Chef Frederic Chabbert
From his culinary education at the Professional Cooking School of Souillac, Chef Chabbert went on to hone his skills in many renowned restaurants, beginning as commis de cuisine at the Michelin two-star Le Cerf restaurant in Alsace, France.
Five years later and with additional experience from other French establishments, Chef Chabbert arrived at Le Pont de L’Ouysse, a Michelin star restaurant in Lacave, Lot. Fuelled by an appetite to succeed and develop his culinary skills further, he then spent two years garnering a notable profile as he pursued his passion as sous chef at Le Roussillion, another Michelin star restaurant in London, U.K.
Chef Chabbert travelled to Monaco in the spring of 1999, where he seized the opportunity to work at Alain Ducasse’s Michelin three-star Le Louis XV restaurant.
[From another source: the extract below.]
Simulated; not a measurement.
{"formula": "Ca6Ir2Ag", "space_group": "Immm", "property": "optical response and colour of a metal", "method": {"name": "r²SCAN", "program": "dft", "known_error": "In our tests on 21 metals, its reflectance near 633 nm missed the measured one by 4 percentage points in the median, but by 19 to 28 in copper, TiN and AuAl₂, and in an earlier test by 38 in VN."}, "notes": ["The spectrum is that of independent particles, without local fields or spin–orbit coupling. The free electrons' damping isn't calculated, but taken as 0.1 eV. The transitions between bands are smeared by 0.1 eV, and their lifetimes, which would smooth peaks and dips, are left out.", "A reflectance is a flat surface's at normal incidence, and the colour is that of its mirror reflection in daylight. They and ε are means over polarisations. The film is free-standing and has that mean ε, and the sunlight is AM1.5G. The sphere is far smaller than the wavelength, and a value for a range is a mean over photon energy.", "The lowest plasmon is taken as the first energy at which ε₁ rises through zero with an ε₂ under 2, or under 5 if that zero is sharp. The strongest peak of energy loss can lie far higher. Over 8 eV ε₁ often grazes zero, so the plasmon can be many eV wide, and another zero could have counted. Its energy hasn't been tested against measurement."], "values": {"unscreened_plasma_energy_of_free_electrons_eV": 2.3, "least_unscreened_plasma_energy_over_polarisations_eV": 2.17, "polarisation_of_plasmon_and_onset": "none, as they are those of the mean ε", "lowest_plasmon_eV": 10.11, "interband_onset_eV": null, "reflectance_percent": {"450 nm": 49, "550 nm": 51, "633 nm": 57, "650 nm": 57}, "permittivity_at_633_nm": {"ε1": -5.3, "ε2": 14}, "interband_ε2": {"0.5 eV": 55, "0.75 eV": 39, "1 eV": 28, "1.25 eV": 22, "1.5 eV": 19, "2 eV": 13, "3 eV": 7.2, "5 eV": 3.9}, "plasmonic_quality_−ε1/ε2_at_633_nm": 0.39, "colour_CIELAB": {"L*": 77, "a*": 4, "b*": 3, "C*": 5}, "sunlight_absorbed_by_an_opaque_piece_percent": 43, "daylight_through_a_10_nm_film_percent": 38, "width_of_hyperbolic_range_eV": 0.0, "absorption_of_a_small_sphere_in_water_um2_per_um3": {"400 to 700 nm": 28, "700 to 1350 nm": 6.8}, "mean_interband_ε2_from_800_to_2500_nm": 31}, "structure": {"cell": {"a": 9.592, "b": 9.629, "c": 10.792}, "sites": [["Ca", "8l", 0, 0.1724, 0.1585], ["Ca", "8m", 0.297, 0, 0.2466], ["Ca", "8n", 0.3217, 0.2841, 0], ["Ir", "4e", 0.1981, 0, 0], ["Ir", "4i", 0, 0, 0.3803], ["Ag", "2b", 0, 0.5, 0.5], ["Ag", "2d", 0.5, 0, 0.5]], "relaxed_in": "r²SCAN", "starting_structure": "a calculated one from the Alexandria database"}, "ground_state": {"method": "r²SCAN", "program": "dft", "energy_above_hull_meV_per_atom": 24, "magnetic_order": "none"}, "notes_on_the_results": {"notes": ["The free electrons' plasma energy is 2.30 eV (2.4 along a, 2.3 along b and 2.2 along c). With the transitions between bands, the lowest plasmon lies at 10.11 eV, where the mean ε₁ rises through zero and ε₂, with the free electrons' part, is 0.87. By axis, the lowest plasmons are: none under 8 eV (a zero at 4.28 eV is too damped) along a, 4.47 eV along b and none under 8 eV (a zero at 0.66 eV is too damped) along c.", "The mean ε₂ of the transitions between bands is already over 1 at 0.3 eV, the lowest energy that is looked at, so no onset is given. A clear window, in which it stays under 1 just above the plasmon, is looked for only where the plasmon lies under 5 eV.", "At 633 nm, depending on the polarisation, it reflects 57% along a, 53% along b and 60% along c, a contrast of 6 points by the unrounded values.", "The absorption of a small sphere of it in water has no strong, clear peak between 0.5 and 5 eV, but rises to 91 μm² per μm³ by 5 eV. The sphere's plasmon needs ε₁ near −3.5 and a small ε₂.", "From 4.29 eV to 4.81 eV, ε₁ is negative for one polarisation and positive for another, and that is the widest of several such stretches. But to count as hyperbolic it has to be larger in size than ε₂ in both, and no such range is 0.05 eV wide. Within that stretch it comes nearest at 4.60 eV, where ε is −0.42 + 4.5i along a, 0.75 + 3.6i along b and −1.3 + 4.2i along c."]}, "run_times": {"this_property": ["r²SCAN single point with independent-particle optics (18 atoms, 5×5×5 k-mesh, 331 bands, k·p interpolation between the k-points): 90 s on 16 vCPUs (AMD EPYC)."]}}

Ducasse, one of the world’s most revered chefs, shared with his new charge that food should be “full of flavours and without pretension” – values Chef Chabbert adopted and continues to apply in his work.
Chef Chabbert also credits his mentor for encouraging him to expand his horizons, which led him to the Adam Thiany-designed, Lafite restaurant at Shangri-La Hotel, Kuala Lumpur, prior to taking up this assignment at Restaurant Petrus.